- **EXCERPT PROVIDED**:
___

Docker: Dev and Prod Workflows

Open In Colab

This guide demonstrates how to use the same Docker image with your Runhouse cluster, for both:

  • Production: running functions and code that is pre-installed on the Docker image

  • Local development: making local edits to your repo, and having local changes propagated over to the cluster for experimentation

Afterwards, we provide a script that shows how to easily set up and toggle between these two settings, using the same cluster setup.

In this example, we are going to be using the DJLServing 0.27.0 with DeepSpeed 0.12.6 Container, which includes HuggingFace Tranformers (4.39.0), Diffusers (0.16.0), and Accelerate (0.28.0). We will use both the container version of these packages, as well as local editable versions to showcase both production ready and local experimentation use cases for using the same Docker image.

Setup

Runhouse uses SkyPilot under the hood to set up the Docker image on the cluster. Because we are pulling the Docker image from AWS ECR, we first set some environment variables necessary to pull the Docker image.

For more specific details on getting your Docker image set up with Runhouse, please take a look at the Docker Setup Guide.

___

- **WHAT IS EXPECTED**: According to the guide to Docker dev and prod workflows, what does Runhouse use under the hood to set up the Docker image on the cluster?

- **INFORMATION**:
___

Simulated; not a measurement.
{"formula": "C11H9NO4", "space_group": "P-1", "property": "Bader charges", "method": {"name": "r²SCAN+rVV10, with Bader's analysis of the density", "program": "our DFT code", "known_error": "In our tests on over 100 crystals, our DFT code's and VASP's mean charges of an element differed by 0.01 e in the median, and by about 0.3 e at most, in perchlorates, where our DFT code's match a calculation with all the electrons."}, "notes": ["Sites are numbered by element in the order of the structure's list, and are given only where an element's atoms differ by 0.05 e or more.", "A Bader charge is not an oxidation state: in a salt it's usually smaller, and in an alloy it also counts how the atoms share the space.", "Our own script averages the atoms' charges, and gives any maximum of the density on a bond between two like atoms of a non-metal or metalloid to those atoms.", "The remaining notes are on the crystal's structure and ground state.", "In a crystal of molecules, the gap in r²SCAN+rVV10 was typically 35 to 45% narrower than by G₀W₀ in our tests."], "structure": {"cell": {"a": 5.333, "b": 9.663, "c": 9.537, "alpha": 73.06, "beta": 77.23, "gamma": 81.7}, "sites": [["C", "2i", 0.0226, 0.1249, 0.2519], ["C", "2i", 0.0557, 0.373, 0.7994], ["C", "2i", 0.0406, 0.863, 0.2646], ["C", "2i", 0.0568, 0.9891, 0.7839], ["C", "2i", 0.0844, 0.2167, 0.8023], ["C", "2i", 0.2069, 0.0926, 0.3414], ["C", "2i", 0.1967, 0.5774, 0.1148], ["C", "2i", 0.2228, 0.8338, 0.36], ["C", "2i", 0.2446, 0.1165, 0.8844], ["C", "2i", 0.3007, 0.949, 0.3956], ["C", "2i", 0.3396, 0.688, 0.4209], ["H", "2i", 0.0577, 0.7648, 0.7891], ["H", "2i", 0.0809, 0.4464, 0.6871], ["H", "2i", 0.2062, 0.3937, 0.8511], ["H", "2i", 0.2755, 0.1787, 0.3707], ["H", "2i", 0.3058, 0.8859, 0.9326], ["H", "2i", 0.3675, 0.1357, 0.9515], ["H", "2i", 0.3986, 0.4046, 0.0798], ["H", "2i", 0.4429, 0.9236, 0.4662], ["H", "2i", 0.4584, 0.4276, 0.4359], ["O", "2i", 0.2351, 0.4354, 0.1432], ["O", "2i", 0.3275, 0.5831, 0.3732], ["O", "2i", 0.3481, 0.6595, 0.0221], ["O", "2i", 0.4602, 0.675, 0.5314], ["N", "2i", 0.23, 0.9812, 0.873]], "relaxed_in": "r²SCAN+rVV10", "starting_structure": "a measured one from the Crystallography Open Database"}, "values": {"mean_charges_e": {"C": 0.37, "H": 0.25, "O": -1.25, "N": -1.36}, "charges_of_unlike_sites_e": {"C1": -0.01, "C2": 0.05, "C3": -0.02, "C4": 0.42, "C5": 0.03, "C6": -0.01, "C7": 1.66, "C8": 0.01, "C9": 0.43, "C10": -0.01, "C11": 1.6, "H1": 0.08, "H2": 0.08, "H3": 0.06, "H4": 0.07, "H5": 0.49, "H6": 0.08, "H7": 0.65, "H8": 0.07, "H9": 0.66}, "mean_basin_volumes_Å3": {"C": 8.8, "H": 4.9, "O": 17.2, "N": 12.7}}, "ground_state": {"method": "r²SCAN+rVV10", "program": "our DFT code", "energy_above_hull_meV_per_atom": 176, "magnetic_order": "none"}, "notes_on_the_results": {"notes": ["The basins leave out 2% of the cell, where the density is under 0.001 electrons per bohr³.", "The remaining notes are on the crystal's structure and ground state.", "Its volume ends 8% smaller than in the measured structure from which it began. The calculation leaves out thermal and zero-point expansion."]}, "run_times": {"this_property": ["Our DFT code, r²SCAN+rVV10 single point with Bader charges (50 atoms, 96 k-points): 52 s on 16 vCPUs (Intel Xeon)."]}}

___

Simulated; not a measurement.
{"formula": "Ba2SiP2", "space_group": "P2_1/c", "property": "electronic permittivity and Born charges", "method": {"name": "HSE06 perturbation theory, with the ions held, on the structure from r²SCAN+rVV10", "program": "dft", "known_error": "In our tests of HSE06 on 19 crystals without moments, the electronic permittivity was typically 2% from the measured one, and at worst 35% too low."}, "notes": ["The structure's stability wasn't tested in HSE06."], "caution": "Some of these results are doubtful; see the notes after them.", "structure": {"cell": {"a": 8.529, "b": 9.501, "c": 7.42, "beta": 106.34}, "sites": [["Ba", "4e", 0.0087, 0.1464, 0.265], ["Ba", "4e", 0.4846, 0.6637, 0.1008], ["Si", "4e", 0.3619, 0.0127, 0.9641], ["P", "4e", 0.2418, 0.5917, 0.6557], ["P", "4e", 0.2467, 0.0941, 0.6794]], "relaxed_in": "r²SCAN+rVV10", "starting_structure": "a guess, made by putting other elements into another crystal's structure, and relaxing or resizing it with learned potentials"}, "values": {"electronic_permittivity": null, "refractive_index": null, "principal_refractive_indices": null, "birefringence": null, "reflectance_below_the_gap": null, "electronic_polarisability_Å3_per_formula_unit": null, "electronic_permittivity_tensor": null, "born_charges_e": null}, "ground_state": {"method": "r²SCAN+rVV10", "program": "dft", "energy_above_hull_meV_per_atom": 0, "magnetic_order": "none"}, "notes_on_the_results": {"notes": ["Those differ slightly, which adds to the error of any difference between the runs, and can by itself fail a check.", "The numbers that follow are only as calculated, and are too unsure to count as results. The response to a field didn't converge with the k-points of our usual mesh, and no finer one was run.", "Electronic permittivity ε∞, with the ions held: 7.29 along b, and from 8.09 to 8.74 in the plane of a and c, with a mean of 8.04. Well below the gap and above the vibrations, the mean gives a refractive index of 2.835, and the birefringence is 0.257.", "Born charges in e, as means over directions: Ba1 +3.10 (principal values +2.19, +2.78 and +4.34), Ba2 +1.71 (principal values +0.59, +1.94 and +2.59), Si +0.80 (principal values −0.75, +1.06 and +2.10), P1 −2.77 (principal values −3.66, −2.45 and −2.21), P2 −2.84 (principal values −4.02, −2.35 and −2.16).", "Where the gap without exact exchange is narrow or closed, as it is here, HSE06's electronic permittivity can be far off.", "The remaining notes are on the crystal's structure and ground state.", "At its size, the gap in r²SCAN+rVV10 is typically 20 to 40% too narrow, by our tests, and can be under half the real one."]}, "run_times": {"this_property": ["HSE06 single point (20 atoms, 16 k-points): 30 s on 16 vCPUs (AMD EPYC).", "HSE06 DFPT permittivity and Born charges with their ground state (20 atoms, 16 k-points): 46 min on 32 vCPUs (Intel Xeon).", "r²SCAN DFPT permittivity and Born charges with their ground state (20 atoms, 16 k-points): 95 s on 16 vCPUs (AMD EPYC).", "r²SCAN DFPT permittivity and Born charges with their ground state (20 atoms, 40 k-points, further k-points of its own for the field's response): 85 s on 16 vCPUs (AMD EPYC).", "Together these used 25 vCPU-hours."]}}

___

- **SOLUTION TO THE EXERCISE**: SkyPilot